> [Exercise]
After locating the line that contains "splitting | 617 |" in the records below, write out exactly that line and each line after it through the one that contains "splitting | 609 |", and nothing else.

> [Information]
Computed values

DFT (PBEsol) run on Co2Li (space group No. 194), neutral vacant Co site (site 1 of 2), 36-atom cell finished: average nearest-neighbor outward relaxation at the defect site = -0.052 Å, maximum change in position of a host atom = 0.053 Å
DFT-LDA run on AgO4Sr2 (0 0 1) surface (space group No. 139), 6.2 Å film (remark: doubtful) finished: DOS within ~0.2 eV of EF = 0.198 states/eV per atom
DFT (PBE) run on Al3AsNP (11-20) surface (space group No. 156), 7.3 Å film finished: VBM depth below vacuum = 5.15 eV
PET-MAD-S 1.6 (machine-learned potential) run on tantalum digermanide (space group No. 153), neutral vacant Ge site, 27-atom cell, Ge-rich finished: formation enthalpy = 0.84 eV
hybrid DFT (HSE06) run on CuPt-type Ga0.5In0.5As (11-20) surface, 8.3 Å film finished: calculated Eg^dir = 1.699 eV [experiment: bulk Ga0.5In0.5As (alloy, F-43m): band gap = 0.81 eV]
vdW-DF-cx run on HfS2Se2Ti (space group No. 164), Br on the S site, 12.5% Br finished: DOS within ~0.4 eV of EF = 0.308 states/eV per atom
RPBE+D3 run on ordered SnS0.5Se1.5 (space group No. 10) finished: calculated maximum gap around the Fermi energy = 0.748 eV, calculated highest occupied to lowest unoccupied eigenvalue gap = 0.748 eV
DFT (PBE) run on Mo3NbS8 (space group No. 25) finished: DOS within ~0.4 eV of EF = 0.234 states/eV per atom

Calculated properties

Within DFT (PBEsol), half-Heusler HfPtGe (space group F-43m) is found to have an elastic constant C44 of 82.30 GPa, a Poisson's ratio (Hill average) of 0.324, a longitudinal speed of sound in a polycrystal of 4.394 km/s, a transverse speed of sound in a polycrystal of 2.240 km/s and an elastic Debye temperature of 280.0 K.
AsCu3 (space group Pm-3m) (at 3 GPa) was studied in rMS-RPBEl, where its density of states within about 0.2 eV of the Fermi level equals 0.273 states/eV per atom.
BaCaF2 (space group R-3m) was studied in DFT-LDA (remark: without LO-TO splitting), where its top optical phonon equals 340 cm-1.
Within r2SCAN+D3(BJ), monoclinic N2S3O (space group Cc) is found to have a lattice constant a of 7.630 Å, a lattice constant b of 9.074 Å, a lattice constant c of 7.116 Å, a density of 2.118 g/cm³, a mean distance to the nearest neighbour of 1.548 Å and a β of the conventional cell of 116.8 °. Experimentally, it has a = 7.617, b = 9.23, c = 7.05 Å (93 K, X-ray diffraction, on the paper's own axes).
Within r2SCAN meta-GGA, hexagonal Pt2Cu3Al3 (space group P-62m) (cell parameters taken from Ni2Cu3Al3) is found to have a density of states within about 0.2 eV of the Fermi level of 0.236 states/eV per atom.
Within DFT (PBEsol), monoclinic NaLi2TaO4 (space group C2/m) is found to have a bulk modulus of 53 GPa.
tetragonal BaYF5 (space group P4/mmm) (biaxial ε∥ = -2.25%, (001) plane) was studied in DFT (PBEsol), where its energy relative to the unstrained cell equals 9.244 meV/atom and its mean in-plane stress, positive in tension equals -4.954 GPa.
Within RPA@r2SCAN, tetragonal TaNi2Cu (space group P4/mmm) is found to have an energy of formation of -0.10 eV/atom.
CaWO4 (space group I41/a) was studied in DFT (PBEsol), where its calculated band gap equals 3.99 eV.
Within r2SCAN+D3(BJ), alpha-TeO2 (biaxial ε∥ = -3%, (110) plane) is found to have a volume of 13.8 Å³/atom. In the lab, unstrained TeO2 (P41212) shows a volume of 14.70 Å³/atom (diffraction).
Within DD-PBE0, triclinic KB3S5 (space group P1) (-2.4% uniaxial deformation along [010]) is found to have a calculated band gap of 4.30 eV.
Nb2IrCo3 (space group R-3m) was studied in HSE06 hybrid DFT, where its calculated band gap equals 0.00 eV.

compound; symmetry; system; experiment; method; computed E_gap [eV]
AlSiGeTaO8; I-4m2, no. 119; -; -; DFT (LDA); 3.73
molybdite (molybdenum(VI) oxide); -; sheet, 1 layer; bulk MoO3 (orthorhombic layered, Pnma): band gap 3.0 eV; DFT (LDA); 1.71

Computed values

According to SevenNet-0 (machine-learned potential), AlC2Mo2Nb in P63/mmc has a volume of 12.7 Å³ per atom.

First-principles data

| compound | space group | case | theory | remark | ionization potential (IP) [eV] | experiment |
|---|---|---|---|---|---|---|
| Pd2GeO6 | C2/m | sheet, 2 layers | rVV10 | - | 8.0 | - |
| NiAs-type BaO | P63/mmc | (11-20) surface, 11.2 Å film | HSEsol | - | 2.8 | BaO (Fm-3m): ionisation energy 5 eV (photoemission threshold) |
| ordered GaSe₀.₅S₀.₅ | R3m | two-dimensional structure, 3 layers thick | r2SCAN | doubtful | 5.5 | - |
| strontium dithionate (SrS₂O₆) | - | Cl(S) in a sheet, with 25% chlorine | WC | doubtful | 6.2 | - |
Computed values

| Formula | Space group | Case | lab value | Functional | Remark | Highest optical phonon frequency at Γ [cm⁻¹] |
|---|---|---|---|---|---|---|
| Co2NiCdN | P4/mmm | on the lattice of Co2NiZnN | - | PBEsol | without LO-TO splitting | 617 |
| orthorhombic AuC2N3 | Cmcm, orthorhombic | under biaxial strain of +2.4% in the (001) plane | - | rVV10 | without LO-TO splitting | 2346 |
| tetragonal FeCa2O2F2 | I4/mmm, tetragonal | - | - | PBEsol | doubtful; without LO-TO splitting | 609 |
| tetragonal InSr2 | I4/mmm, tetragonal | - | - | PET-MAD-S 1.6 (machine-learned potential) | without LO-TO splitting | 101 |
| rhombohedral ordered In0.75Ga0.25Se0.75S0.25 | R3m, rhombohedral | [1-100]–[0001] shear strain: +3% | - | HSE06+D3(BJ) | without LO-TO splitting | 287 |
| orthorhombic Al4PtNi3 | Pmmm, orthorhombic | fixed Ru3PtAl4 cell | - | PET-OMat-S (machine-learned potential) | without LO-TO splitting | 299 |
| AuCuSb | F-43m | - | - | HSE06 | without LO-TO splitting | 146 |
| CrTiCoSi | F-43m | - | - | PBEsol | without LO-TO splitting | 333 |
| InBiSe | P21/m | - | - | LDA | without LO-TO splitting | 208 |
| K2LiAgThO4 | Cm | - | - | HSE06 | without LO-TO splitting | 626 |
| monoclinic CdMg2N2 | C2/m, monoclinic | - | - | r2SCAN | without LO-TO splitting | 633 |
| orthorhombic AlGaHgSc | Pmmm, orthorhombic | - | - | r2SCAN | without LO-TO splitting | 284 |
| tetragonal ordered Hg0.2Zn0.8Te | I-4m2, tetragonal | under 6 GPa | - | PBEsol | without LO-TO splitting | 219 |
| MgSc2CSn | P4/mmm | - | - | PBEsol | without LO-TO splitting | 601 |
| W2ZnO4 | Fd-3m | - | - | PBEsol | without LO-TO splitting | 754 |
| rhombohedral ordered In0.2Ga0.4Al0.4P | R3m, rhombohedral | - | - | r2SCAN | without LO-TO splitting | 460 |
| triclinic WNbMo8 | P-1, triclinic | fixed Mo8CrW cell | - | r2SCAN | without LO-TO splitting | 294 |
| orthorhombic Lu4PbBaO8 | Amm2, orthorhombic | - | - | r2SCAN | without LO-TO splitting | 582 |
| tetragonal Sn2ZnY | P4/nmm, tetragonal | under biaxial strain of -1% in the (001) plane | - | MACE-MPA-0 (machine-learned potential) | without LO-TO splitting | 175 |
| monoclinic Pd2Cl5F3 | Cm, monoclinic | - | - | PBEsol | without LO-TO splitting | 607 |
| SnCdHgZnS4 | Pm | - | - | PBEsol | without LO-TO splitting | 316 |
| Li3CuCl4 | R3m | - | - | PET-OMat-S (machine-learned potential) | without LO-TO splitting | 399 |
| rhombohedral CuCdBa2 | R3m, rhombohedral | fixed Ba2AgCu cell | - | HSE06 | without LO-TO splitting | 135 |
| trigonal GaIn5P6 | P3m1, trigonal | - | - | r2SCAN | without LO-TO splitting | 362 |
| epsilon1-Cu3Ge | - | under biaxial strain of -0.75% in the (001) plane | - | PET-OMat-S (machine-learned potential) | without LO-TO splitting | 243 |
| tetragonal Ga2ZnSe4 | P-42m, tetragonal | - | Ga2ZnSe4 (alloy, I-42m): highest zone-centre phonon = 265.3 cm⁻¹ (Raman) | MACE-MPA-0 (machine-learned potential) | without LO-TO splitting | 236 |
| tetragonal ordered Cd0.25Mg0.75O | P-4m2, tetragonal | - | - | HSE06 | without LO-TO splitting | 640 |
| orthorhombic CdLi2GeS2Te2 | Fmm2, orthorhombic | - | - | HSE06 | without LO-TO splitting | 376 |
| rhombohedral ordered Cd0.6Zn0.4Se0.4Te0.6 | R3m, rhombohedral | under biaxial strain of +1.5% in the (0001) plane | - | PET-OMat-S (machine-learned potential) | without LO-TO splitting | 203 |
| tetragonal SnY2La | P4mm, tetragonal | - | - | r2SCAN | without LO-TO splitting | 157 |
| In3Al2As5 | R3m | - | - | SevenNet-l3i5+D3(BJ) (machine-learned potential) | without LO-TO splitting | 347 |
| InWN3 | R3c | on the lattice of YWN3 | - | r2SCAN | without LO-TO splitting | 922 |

> [Finished task]
| Co2NiCdN | P4/mmm | on the lattice of Co2NiZnN | - | PBEsol | without LO-TO splitting | 617 |
| orthorhombic AuC2N3 | Cmcm, orthorhombic | under biaxial strain of +2.4% in the (001) plane | - | rVV10 | without LO-TO splitting | 2346 |
| tetragonal FeCa2O2F2 | I4/mmm, tetragonal | - | - | PBEsol | doubtful; without LO-TO splitting | 609 |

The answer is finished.